Spider Haus Movies is an interactive algorithmic video work allowing a spider to control a film about spiders.
When the living spider is still and not moving on the web (which is what they mostly do), the projector plays a film about spiders. The film is a view through a magnifying lens, with video footage of spiders in my garden.
It is mixed and cut with videos of spiders watching over their young, spiders capturing and eating prey and architecting webs.
Some films were selected from footage I located on Vimeo from other filmmakers who are also interested in the stunning beauty of spiders.

There is a web camera monitoring the spider’s movements. When the spider moves, the camera, interfaced with a computer, focuses on the living spider and projects that to the wall of the installation.
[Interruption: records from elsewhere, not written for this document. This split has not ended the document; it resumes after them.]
orthorhombic Fe2IrPt3Ni2 in Pmmm
functional: DFT-PBEsol
ΔHf: -0.1 eV/atom

tetragonal Ca3BiVO7 in I4mm
functional: rSCAN
remark: doubtful: it includes the strain energy of another functional's geometry
ΔHf: -2.4 eV/atom

monoclinic HfNbSn2S8 in Cm
functional: PBE+D3(BJ)
ΔHf: -0.9 eV/atom

AlP5N6 in P-6m2
functional: PBE+D3(BJ)
ΔHf: 0.3 eV/atom

orthorhombic MoAg in Cmmm
functional: rSCAN
remark: doubtful: it includes the strain energy of another functional's geometry
ΔHf: 0.5 eV/atom

cubic NaSnNbBiO6 in F-43m
functional: DFT-r2SCAN
ΔHf: -1.7 eV/atom

In5P2Sb3 in I-4m2
functional: DFT (LDA)
ΔHf: -0.1 eV/atom

orthorhombic BaSrSnZrO6 in Pmmm
functional: DFT-r2SCAN
ΔHf: -3.0 eV/atom

orthorhombic Ta2O5 in Pmm2
functional: DFT-PBE
ΔHf: -2.8 eV/atom
lab value: Ta2O5 (phase not stated): formation enthalpy = -488.8 kcal/mol (298 K, combustion calorimetry)

K2AuP in Cmcm
functional: PBE+D3
ΔHf: -0.4 eV/atom

hexagonal BiSbTe4 in P-6m2
functional: PET-MAD-S 1.6 (machine-learned potential)
ΔHf: 0.1 eV/atom

rock-salt InN in Fm-3m
functional: DFT (LDA)
ΔHf: 0.0 eV/atom
lab value: InN (P63mc): formation enthalpy = -4.8 kcal/mol (298 K)

tetragonal BaSc2HfO6 in P4/mmm
functional: DFT-PBE
ΔHf: -2.8 eV/atom

BaCaTi2O6 in Cmcm
functional: DFT-PBEsol
ΔHf: -3.2 eV/atom

monoclinic GaAlN2 in Cm
functional: DFT-r2SCAN
remark: doubtful: it includes the strain energy of another functional's geometry
ΔHf: -1.1 eV/atom

orthorhombic Ca2AlSb in Amm2
functional: PET-OMAD-S (machine-learned potential)
ΔHf: -0.6 eV/atom

orthorhombic InPN2 in Pmmn
functional: PET-OMat-S (machine-learned potential)
remark: doubtful: it includes the strain energy of another functional's geometry
ΔHf: 0.3 eV/atom

orthorhombic RuV2WO10 in Pmn2_1
functional: DFT-r2SCAN
ΔHf: -1.9 eV/atom

cubic PbGeSi4N8 in F-43m
functional: revPBE
remark: doubtful: it includes the strain energy of another functional's geometry
ΔHf: -0.3 eV/atom

trigonal Al6PAs3Sb2 in P3m1
functional: MACE-MPA-0 (machine-learned potential)
ΔHf: -0.1 eV/atom

tetragonal SrPbRu2O6 in I-42m
functional: DFT (LDA)
remark: doubtful: it includes the strain energy of another functional's geometry
ΔHf: -1.8 eV/atom

β-quartz GeO2 in P6222
functional: DFT (LDA)
remark: doubtful: it includes the strain energy of another functional's geometry
ΔHf: -1.8 eV/atom
lab value: GeO2 (quartz type, P3121): formation enthalpy = -131.7 kcal/mol, or -1.904 eV/atom

hexagonal TaNb2C3 in P-6m2
functional: DFT-PBEsol
ΔHf: -0.4 eV/atom

trigonal GeTiCSn in P3m1
functional: DFT-PBE
ΔHf: 0.5 eV/atom

tetragonal Y4Ni3O10 in I4/mmm
functional: PBE+U
ΔHf: -2.6 eV/atom

trigonal CuCd2ZnO4 in P3m1
functional: DFT-PBEsol
remark: doubtful: it includes the strain energy of another functional's geometry
ΔHf: -1.0 eV/atom

AuGaO2 in P4mm
functional: vdW-DF-C09
ΔHf: -0.4 eV/atom

tetragonal EuCo4Ni5In2 in P4/mbm
functional: PBE+U
ΔHf: 0.0 eV/atom

trigonal Pb3SeTe2 in P-3m1
functional: DFT-PBE
ΔHf: -0.5 eV/atom

cubic TaHg3 in Pm-3m
functional: DFT-PBE
ΔHf: 0.4 eV/atom

Fe3Co4 in R-3m
functional: revPBE
remark: doubtful: it includes the strain energy of another functional's geometry
ΔHf: 0.3 eV/atom

Ba2BiTaO6 in C2/m
functional: DFT-PBEsol
ΔHf: -2.6 eV/atom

Instead of the film about spiders, the new focus becomes the living spider, moving, eating, and capturing.
In this living installation, the spider and code monitoring the camera for movement also allow the spider to activate a miniature door to feed itself with flies housed in a round clear globe.
In this work, I wanted to amplify the spider walking on the web as I tried to make that delicate communication medium apparent to the viewers.
In researching how spiders communicate through web vibration to other spiders in mating and capturing their prey, I was stunned and saw footage of spiders communicating with signs or signals.

“Numerous animals use vibrations propagating through a substrate to communicate with conspecifics, predators, or prey. This mode of communication has reached extraordinary heights in insects and spiders, where it is highly sophisticated and remarkably diverse in function.” 1

While many animals use vibration, spiders are considered the arthropod masters of using vibration to communicate. Most species have sensitive mechanoreceptors in their cuticles-called slit sense organs, in which miniature grooves can deform in response to mechanical stimuli, such as strains imposed by the movement and vibrations of captured insects and potential mates.

By walking and moving on the web in this new work of art/science, the spider can also control feeding time.

This creates a feedback loop of action, response, and behavior for the spider’s world, though it also affects algorithmic filmmaking/editing for human pleasure and viewing.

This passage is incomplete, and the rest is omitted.